We then use our condition, num_pageviews > 18, to split the data into two separate partitions of 10 and 6 rows. Each partition has its own entropy: $$ \begin{aligned} U_{1} &= - p_{\rm{b}} \log_{2} p_{\rm{b}} - p_{\rm{p}} \log_{2} p_{\rm{p}} - p_{\rm{n}} \log_{2} p_{\rm{n}} \\ &= - \frac{4}{10} \log_{2} \left( \frac{4}{10} \right) - \frac{3}{10} \log_{2} \left( \frac{3}{10} \right) - \frac{3}{10} \log_{2} \left( \frac{3}{10} \right) \\ &= 1.5709 \\ \\ U_{2} &= - p_{\rm{b}} \log_{2} p_{\rm{b}} - p_{\rm{p}} \log_{2} p_{\rm{p}} - p_{\rm{n}} \log_{2} p_{\rm{n}} \\ &= - \frac{2}{6} \log_{2} \left( \frac{2}{6} \right) - \frac{0}{6} \log_{2} \left( \frac{0}{6} \right) - \frac{4}{6} \log_{2} \left( \frac{4}{6} \right) \\ &= 0.9183 \end{aligned} $$

To compare the entropy before and after the split we need to take the weighted average of the entropy for each partition, i.e. $\frac{10}{16} U_{1} + \frac{6}{16} U_{2} = 1.3255$. So our split criterion has succeeded in reducing the entropy by $1.5052 - 1.3255 = 0.1797$. This decrease in entropy can also be referred to as the information gain.

Now that we understand what the entropy is, the implementation in ruby should be straightforward. Our entropy method will take a set of rows, it will group the rows according to the label in the last column, getting a count for each label. The count for a given label, divided by the total number of rows, will give the probablility for that label. We then combine these probabilities using the formula already presented:

    
  def entropy(rows)
    rows.group_by(&:last).reduce(0) do |entropy,(key, value)|
      prob = value.length.to_f / rows.size
      entropy -= prob * Math.log(prob, 2)
    end
  end
    
  

We will see this entropy enter our algorithm later in the article.

### WHAT IS EXPECTED
Using the passage on entropy and data splitting, answer these questions briefly.
1. How many rows does each of the two partitions contain after the condition is applied?
2. What other name is given to the decrease in entropy?
3. According to which column's label does the entropy method group the rows?

### DATA PROVIDED
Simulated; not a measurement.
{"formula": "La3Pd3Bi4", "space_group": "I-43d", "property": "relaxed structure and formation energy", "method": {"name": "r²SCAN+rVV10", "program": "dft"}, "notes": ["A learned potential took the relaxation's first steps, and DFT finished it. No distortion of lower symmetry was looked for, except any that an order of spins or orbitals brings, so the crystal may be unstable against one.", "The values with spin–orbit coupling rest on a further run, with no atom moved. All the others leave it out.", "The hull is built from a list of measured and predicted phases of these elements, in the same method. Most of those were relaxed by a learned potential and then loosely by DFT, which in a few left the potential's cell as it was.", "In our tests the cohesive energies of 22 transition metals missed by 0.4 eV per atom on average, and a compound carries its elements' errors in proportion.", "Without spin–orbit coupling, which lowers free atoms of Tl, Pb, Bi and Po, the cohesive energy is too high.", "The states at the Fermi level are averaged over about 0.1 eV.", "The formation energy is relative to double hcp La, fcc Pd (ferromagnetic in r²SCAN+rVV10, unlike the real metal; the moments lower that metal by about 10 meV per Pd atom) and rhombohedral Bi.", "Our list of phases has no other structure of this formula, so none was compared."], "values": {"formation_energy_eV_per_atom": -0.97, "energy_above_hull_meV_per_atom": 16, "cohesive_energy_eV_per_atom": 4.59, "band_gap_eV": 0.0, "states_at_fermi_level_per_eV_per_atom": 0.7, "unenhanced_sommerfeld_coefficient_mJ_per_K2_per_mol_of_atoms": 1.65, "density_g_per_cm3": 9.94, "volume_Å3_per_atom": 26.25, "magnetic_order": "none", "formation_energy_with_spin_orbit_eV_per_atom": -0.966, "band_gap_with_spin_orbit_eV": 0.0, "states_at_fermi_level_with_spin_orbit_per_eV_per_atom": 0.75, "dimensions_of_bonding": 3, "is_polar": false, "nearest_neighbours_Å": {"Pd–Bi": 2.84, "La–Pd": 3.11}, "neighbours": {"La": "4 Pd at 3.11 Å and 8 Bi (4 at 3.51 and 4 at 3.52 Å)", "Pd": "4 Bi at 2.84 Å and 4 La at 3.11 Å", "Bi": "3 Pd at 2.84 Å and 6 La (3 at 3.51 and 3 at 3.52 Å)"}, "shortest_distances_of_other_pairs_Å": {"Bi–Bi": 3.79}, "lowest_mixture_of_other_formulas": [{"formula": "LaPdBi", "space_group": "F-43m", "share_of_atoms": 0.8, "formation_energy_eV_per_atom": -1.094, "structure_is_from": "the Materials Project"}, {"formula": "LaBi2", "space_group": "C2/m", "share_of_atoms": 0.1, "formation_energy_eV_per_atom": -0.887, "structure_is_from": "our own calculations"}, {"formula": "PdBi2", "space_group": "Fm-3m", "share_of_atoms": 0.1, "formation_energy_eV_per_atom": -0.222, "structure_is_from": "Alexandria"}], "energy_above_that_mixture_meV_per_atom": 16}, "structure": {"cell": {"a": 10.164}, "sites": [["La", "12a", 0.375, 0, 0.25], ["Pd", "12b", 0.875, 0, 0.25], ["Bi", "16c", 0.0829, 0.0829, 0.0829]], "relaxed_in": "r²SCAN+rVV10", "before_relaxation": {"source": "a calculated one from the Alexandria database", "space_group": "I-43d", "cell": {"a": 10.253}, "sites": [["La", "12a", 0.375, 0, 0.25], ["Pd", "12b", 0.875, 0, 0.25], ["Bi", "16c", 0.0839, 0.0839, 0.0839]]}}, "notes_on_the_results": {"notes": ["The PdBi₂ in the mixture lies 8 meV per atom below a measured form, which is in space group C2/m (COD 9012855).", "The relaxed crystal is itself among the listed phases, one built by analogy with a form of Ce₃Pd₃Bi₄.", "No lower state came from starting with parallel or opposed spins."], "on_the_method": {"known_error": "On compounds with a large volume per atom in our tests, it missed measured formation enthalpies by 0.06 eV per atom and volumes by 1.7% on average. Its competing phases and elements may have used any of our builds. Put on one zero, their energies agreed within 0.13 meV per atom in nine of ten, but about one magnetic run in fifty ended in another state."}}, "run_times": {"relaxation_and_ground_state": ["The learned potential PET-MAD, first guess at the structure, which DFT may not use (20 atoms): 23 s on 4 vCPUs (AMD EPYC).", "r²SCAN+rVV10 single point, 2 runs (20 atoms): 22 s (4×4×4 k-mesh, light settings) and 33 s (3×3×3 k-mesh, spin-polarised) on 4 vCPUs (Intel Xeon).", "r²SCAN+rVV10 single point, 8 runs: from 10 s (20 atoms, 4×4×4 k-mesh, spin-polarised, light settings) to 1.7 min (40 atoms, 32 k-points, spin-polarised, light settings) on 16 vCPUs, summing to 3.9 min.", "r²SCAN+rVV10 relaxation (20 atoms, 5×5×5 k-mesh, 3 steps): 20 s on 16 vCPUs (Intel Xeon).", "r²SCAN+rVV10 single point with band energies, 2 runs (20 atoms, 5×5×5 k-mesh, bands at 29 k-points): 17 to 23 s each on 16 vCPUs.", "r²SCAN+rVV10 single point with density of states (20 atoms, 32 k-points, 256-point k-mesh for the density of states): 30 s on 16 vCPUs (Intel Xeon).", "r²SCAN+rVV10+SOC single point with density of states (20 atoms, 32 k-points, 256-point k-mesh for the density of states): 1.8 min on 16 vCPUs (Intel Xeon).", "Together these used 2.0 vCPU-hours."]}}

### SOLUTION FOR THIS TASK
1. 10 rows and 6 rows.
2. The information gain.
3. The last column.